About the Countdown Levee
Countdown Levee is a visual study of time erosion. The starting and ending times, that are submitted through a form, are passed on to the Countdown Levee and translated visually into water bars that show the amount of time remaining.
Please note that the countdown is dependent upon your computer's clock, and the time derived from it is used to calculate the time remaining.
Like real world levees, this countdown water clock will function by giving water to the volume that is less by taking water from the higher volume. In the case of this clock, an empty bar takes from a more concentrated unit of time to replenish itself when it is depleted. For example, if seconds reaches the bottom, it takes a unit of one minute to replenish itself. The process is repeated in the other time bars whenever a bar needs to be refreshed with a larger unit of time.

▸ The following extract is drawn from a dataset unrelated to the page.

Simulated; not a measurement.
{"formula": "ScZrN", "space_group": "P3m1", "property": "relaxed structure and formation energy", "method": {"name": "r²SCAN", "program": "dft", "known_error": "On compounds other than oxides and halides in our tests, it missed measured formation enthalpies by 0.06 eV per atom and volumes by 1.6% on average. Its competing phases and elements may have used any of our builds. Put on one zero, their energies agreed within 0.13 meV per atom in nine of ten, but about one magnetic run in fifty ended in another state."}, "notes": ["A learned potential took the relaxation's first steps, and DFT finished it. No distortion of lower symmetry was looked for, except any that an order of spins or orbitals brings, so the crystal may be unstable against one.", "The hull is built from a list of measured and predicted phases of these elements, in the same method. Most of those were relaxed by a learned potential and then loosely by DFT, which in a few left the potential's cell as it was.", "In our tests the cohesive energies of 22 transition metals missed by 0.4 eV per atom on average, and a compound carries its elements' errors in proportion.", "The states at the Fermi level are averaged over about 0.1 eV.", "The formation energy is relative to hcp Sc (ferromagnetic in r²SCAN, unlike the real metal; the moments lower that metal by about 40 meV per Sc atom), ω-Zr (lower in r²SCAN than its usual form) and N₂ molecules.", "Our list of phases has no other structure of this formula, so none was compared.", "r²SCAN can give a metal moments that are too large, or that the real one lacks, and can choose the wrong order."], "caution": "Some of these results are doubtful; see the notes after them.", "values": {"formation_energy_eV_per_atom": -1.36, "energy_above_hull_meV_per_atom": 101, "cohesive_energy_eV_per_atom": 6.2, "band_gap_eV": 0.0, "states_at_fermi_level_per_eV_per_atom": 0.53, "unenhanced_sommerfeld_coefficient_mJ_per_K2_per_mol_of_atoms": 1.24, "density_g_per_cm3": 5.12, "volume_Å3_per_atom": 16.25, "magnetic_order": "ferromagnetic", "kind_of_order_is_decided_in_this_method": false, "net_moment_μB_per_formula_unit": 0.25, "dimensions_of_bonding": 3, "is_polar": true, "nearest_neighbours_Å": {"Sc–N": 2.22, "Zr–N": 2.27}, "neighbours": {"Sc": "3 N at 2.22 Å, 6 Zr (3 at 3.11 and 3 at 3.43 Å) and 6 Sc at 3.24 Å", "Zr": "3 N at 2.27 Å, 6 Sc (3 at 3.11 and 3 at 3.43 Å) and 6 Zr at 3.24 Å", "N": "3 Sc at 2.22 Å and 3 Zr at 2.27 Å [NSc₃Zr₃ octahedron, angles 88 to 94°]"}, "lowest_mixture_of_other_formulas": [{"formula": "Sc5ZrN6", "space_group": "C2/m", "share_of_atoms": 0.559, "formation_energy_eV_per_atom": -2.178, "structure_is_from": "Alexandria"}, {"formula": "ScZr8", "space_group": "P6/mmm", "share_of_atoms": 0.323, "formation_energy_eV_per_atom": -0.02, "structure_is_by_analogy": true}, {"formula": "Sc6N5", "space_group": "C2/m", "share_of_atoms": 0.118, "formation_energy_eV_per_atom": -2.002, "structure_is_from": "Alexandria"}], "energy_above_that_mixture_meV_per_atom": 101}, "structure": {"cell": {"a": 3.243, "c": 5.351}, "sites": [["Sc", "1a", 0, 0, 0], ["Zr", "1b", "1/3", "2/3", 0.4634], ["N", "1c", "2/3", "1/3", 0.2241]], "relaxed_in": "r²SCAN", "before_relaxation": {"source": "a calculated one from the Alexandria database", "space_group": "P3m1", "cell": {"a": 3.257, "c": 5.363}, "sites": [["Sc", "1a", 0, 0, 0], ["Zr", "1b", "1/3", "2/3", 0.4628], ["N", "1c", "2/3", "1/3", 0.2238]]}}, "notes_on_the_results": {"notes": ["A rougher run with slight opposed spins ended close enough in energy to parallel spins that those may not be the lowest, so the kind of order isn't decided.", "Through its 3 N, Sc shares edges with 3 Zr, and corners with 6 Sc (Sc–N–Sc 94°) and 3 Zr. Through its 3 N, Zr shares edges with 3 Sc, and corners with 3 Sc and 6 Zr (Zr–N–Zr 91°)."]}, "run_times": {"relaxation_and_ground_state": ["The learned potential PET-MAD, first guess at the structure, which DFT may not use (3 atoms): 14 s on 4 vCPUs (AMD EPYC).", "r²SCAN single point, 9 runs: from 5 s (3 atoms, 847 k-points, light settings) to 20 s (6 atoms, 450 k-points, spin-polarised, light settings) on 4 vCPUs (AMD EPYC), summing to 93 s.", "r²SCAN single point (6 atoms, 576 k-points, spin-polarised, light settings): 17 s on 16 vCPUs (AMD EPYC).", "r²SCAN relaxation, 2 runs (3 atoms, 972 k-points, 5 steps): 10 s and 28 s (spin-polarised) on 4 vCPUs (AMD EPYC).", "r²SCAN relaxation, 2 runs (3 atoms, 5,200 k-points): 13 s (5 steps) and 31 s (spin-polarised, 6 steps) on 16 vCPUs (AMD EPYC).", "r²SCAN single point with band energies (3 atoms, 5,200 k-points, bands at 429 k-points, spin-polarised): 16 s on 16 vCPUs (AMD EPYC).", "Together these used 30 vCPU-minutes."]}}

Each column is dependent on one another for water or time. The following scheme is the basis for the levee relationship:
bar 1 = 100 years/1 century
bar 2 = 12 months/1 year
bar 3 = 30 days/1 month
bar 4 = 24 hours/1 day
bar 5 = 60 minutes/1 hour
bar 6 = 60 seconds/1 minute
The only column that cannot replenish itself is the years column. Once all the years, months, days, hours, minutes, and seconds are depleted, the water clock ceases to function.
The passage of time itself moves onward with or without us, leaving our lives, objectives, and opportunities intractably behind. What time we have left is limited and our careful use of it depends on our actions. It is my hope that Countdown Levee will be fun and useful, but most of all, I hope that it will make us all more aware of the precious time that remains.